Most recently, we reported that N-unsubstituted imines could be generated from various alkyl azides by the use of diruthenium catalyst 1 under fluorescent light conditions.^8,9 We also discovered that homoallylic amines could be generated in a one-pot manner by combining this catalytic imine generation with allylic boronate esters. Based upon this report, we anticipated that the treatment of alkyl azides with allenylmetal species in the presence of diruthenium catalyst could provide primary homopropargylic amines with no need of protective groups. It should be noted that N-unsubstituted imines could be alternatively prepared from carbonyl precursors^10a by the condensation with excess basic ammonia or from alkyl cyanides by the in situ reaction with strong reducing agents.^10b However, synthesis of homopropargylic amines relying on this process remains unknown, to our best knowledge.¹¹

Scheme 1 Ru-catalyzed synthesis of homopropargylic amines via N-unsubstituted imines.

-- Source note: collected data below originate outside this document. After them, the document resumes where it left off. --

Crystal & Symmetry & System & Method & Remark & Result & measured \\
\hline
BaCaCu$_2$AsP & C2/m, no. 12 & - & r2SCAN meta-GGA & - & theoretical density 5.285 g cm⁻³; mean nearest-neighbour distance 2.642 Å; lattice constant a 18.58 Å; lattice parameter b 4.168 Å; unit-cell parameter c 7.228 Å; ∠(a, c) of the conventional cell 112.9 deg & - \\
CaAg$_2$S$_2$ & I4$_1$/amd, no. 141 & - & PET-OMAD-S (machine-learned potential) & - & VRH shear modulus G 18.27 GPa; Young's modulus (Voigt–Reuss–Hill average) 48.78 GPa; elastic stiffness coefficient c$_{11}$ 75.08 GPa; elastic stiffness coefficient c$_{12}$ 19.28 GPa; elastic stiffness coefficient c$_{13}$ 37.36 GPa; elastic stiffness coefficient c$_{33}$ 132.7 GPa & - \\
AgCd$_2$AlS$_4$ & I-42m, no. 121 & - & HSE06 hybrid DFT & - & calculated direct gap E$_g$,dir 2.515 eV & - \\
FrOsF6 & R-3m & - & DFT (PBEsol) & - & volume 20 Å3/atom & - \\
ZnHg4SSeTe3 & Cm & - & PET-MAD-S 1.6+D3(BJ) (machine-learned potential) & - & formation energy from the elements -0.3 eV atom⁻¹ & - \\
MnZrF6 & R-3 & - & DFT (PBEsol) & - & net magnetization 0.6 Bohr magnetons per atom & - \\
Rb$_2$TlI$_3$ & Immm, no. 71 & +1.5% biaxial strain parallel to (001), zero out-of-plane strain & r2SCAN meta-GGA & - & calculated energy band gap 3.8 eV & - \\
B3P2Sb & Imm2 & - & OFR2 & - & volume 14 Å3/atom & - \\
Nb2RuAg & P4/mmm & - & HSE06 hybrid DFT & - & volume 16 Å3/atom & - \\
WRuNi$_2$ & I-4m2, no. 119 & - & DFT (PBEsol) & - & elastic Debye temperature θ$_D$ 427.2 K & - \\
RbIn2ClBr2 & I4/mmm & - & r2SCAN meta-GGA & - & lattice constant a 4.680 Å; unit-cell parameter c 19.97 Å; theoretical density 3.876 g cm⁻³; mean nearest-neighbour distance 3.266 Å; average nearest-neighbor distance around Cl (CN = 6) 3.298 Å & - \\
LiScC & F-43m, no. 216 & uniaxial strain ∥ [111]: -1% & r2SCAN meta-GGA & - & calculated direct gap E$_g$,dir 1.228 eV & - \\
ZrNb$_2$N$_3$ & P4/nmm, no. 129 & - & mBEEF & - & volume 11 Å3/atom & - \\
CdSnZn2Te4 & I-4 & -1.5% uniaxial strain along [001] & r2SCAN meta-GGA & - & volume 34 Å3/atom & - \\
GaInAsSb & P3m1, no. 156 & biaxially strained by +0.75% in the (11-20) plane & DFT-LDA & - & calculated energy band gap 0.0 eV & - \\
BiSbSeTe$_2$ & P2/m, no. 10 & uniaxial strain ∥ [010]: +1.5% & DFT-LDA & without LO-TO splitting & top zone-centre optical mode 166 cm-1 & - \\
Na$_2$LaScSeS$_3$ & Pm, no. 6 & biaxially strained by +1% in the (010) plane & DFT (PBEsol) & - & strain energy 1.279 meV atom⁻¹; avg. in-plane stress (+ = tension) 0.878 GPa & - \\
GeSiC2 & P-4m2 & +2.4% biaxial strain in the (001) plane & HSE06 hybrid DFT & - & calculated energy band gap 2.6 eV & - \\
CsAlSi & P-6m2, no. 187 & - & DFT (PBEsol) & without LO-TO splitting & top zone-centre optical mode 430 cm-1 & - \\
Na$_2$PbSnCl$_6$ & R3, no. 146 & - & r2SCAN meta-GGA & - & formation energy from the elements -1.6 eV atom⁻¹ & - \\
CsRbAsBr$_5$ & Imm2, no. 44 & - & r2SCAN+D3(BJ) & - & formation energy from the elements -1.5 eV atom⁻¹ & - \\
Ta$_2$Si (ditantalum silicide) & I4/mcm, no. 140 & biaxially strained by -1.2% in the (110) plane & optB86b-vdW & - & N(E) within ~0.2 eV of E$_F$ 0.550 states/eV per atom & - \\
SrPtO$_3$ & Imma, no. 74 & biaxially strained by +1% in the (100) plane & MACE-MPA-0 (machine-learned potential) & without LO-TO splitting & top zone-centre optical mode 510 cm-1 & - \\
La2Pd2GeAs & P-6m2 & - & r2SCAN meta-GGA & - & lattice constant a 4.369 Å; unit-cell parameter c 8.289 Å; theoretical density 7.735 g cm⁻³; mean nearest-neighbour distance 2.766 Å; shortest La–neighbor distance in the first coordination shell 3.254 Å; d$_{max}$ from La to its first coordination shell 3.275 Å & - \\
Rb$_2$NaInF$_6$ & I4/m, no. 87 & +3.6% biaxial strain parallel to (110), zero out-of-plane strain & HISS+SOC & - & calculated direct gap E$_g$,dir 8.623 eV & - \\
Ba$_2$AlAsO$_6$ & Fm-3m, no. 225 & - & DFT (PBEsol) & - & Poisson's ratio (Hill) 0.237; polycrystalline longitudinal sound velocity 6.760 km s⁻¹; v$_t$ (polycrystal) 3.966 km s⁻¹; elastic Debye temperature θ$_D$ 576.9 K & - \\
HfZr$_4$MoN$_6$ & P3m1, no. 156 & - & PET-MAD-S 1.6 (machine-learned potential) & - & lowest zone-centre optic mode frequency (negative when imaginary) 71.49 cm-1 & - \\
ordered Mg$_{0.5}$Zn$_{0.5}$O & R3m, no. 160 & biaxially strained by -2% in the (0001) plane & DFT-LDA & - & volume 11 Å3/atom & - \\
HfZr$_5$C$_3$N$_3$ & P3m1, no. 156 & - & r2SCAN meta-GGA & - & formation energy from the elements -1.4 eV atom⁻¹ & - \\
AlSe (aluminum monoselenide) & Pnnm, no. 58 & - & r2SCAN meta-GGA & - & theoretical density 3.298 g cm⁻³; mean nearest-neighbour distance 2.432 Å; lattice constant a 5.907 Å; lattice parameter b 9.450 Å; unit-cell parameter c 3.823 Å; average distance from the Al site to its 4 nearest neighbors 2.475 Å & - \\
CsPbBr$_3$ (cesium lead tribromide) & R-3c, no. 167 & - & PBEsol+D3(BJ) & - & volume 38 Å3/atom & CsPbBr3 (Pnma): volume = 39.66 Å³/atom (293 K, diffraction) \\
Zr3VC2N2 & P-6m2 & - & HSE06 hybrid DFT & - & N(E) within ~0.2 eV of E$_F$ 0.329 states/eV per atom & - \\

Due to the labile nature of the N-unsubstituted imines, careful selection of the allenylmetal species would be a key factor for the desired one-pot transformation. This concern led us to consider the use of allenyl boronate species (Scheme 2). Under this condition, the initial formation of the imine-boronate adduct A (step A) and the subsequent intramolecular transfer of the allenyl moiety will generate the amine-boronate adduct B (step B), which will produce homopropargylic amines after aqueous work-up.

Scheme 2 Basic scheme for the one-pot synthesis of homopropargylic amines from alkyl azides.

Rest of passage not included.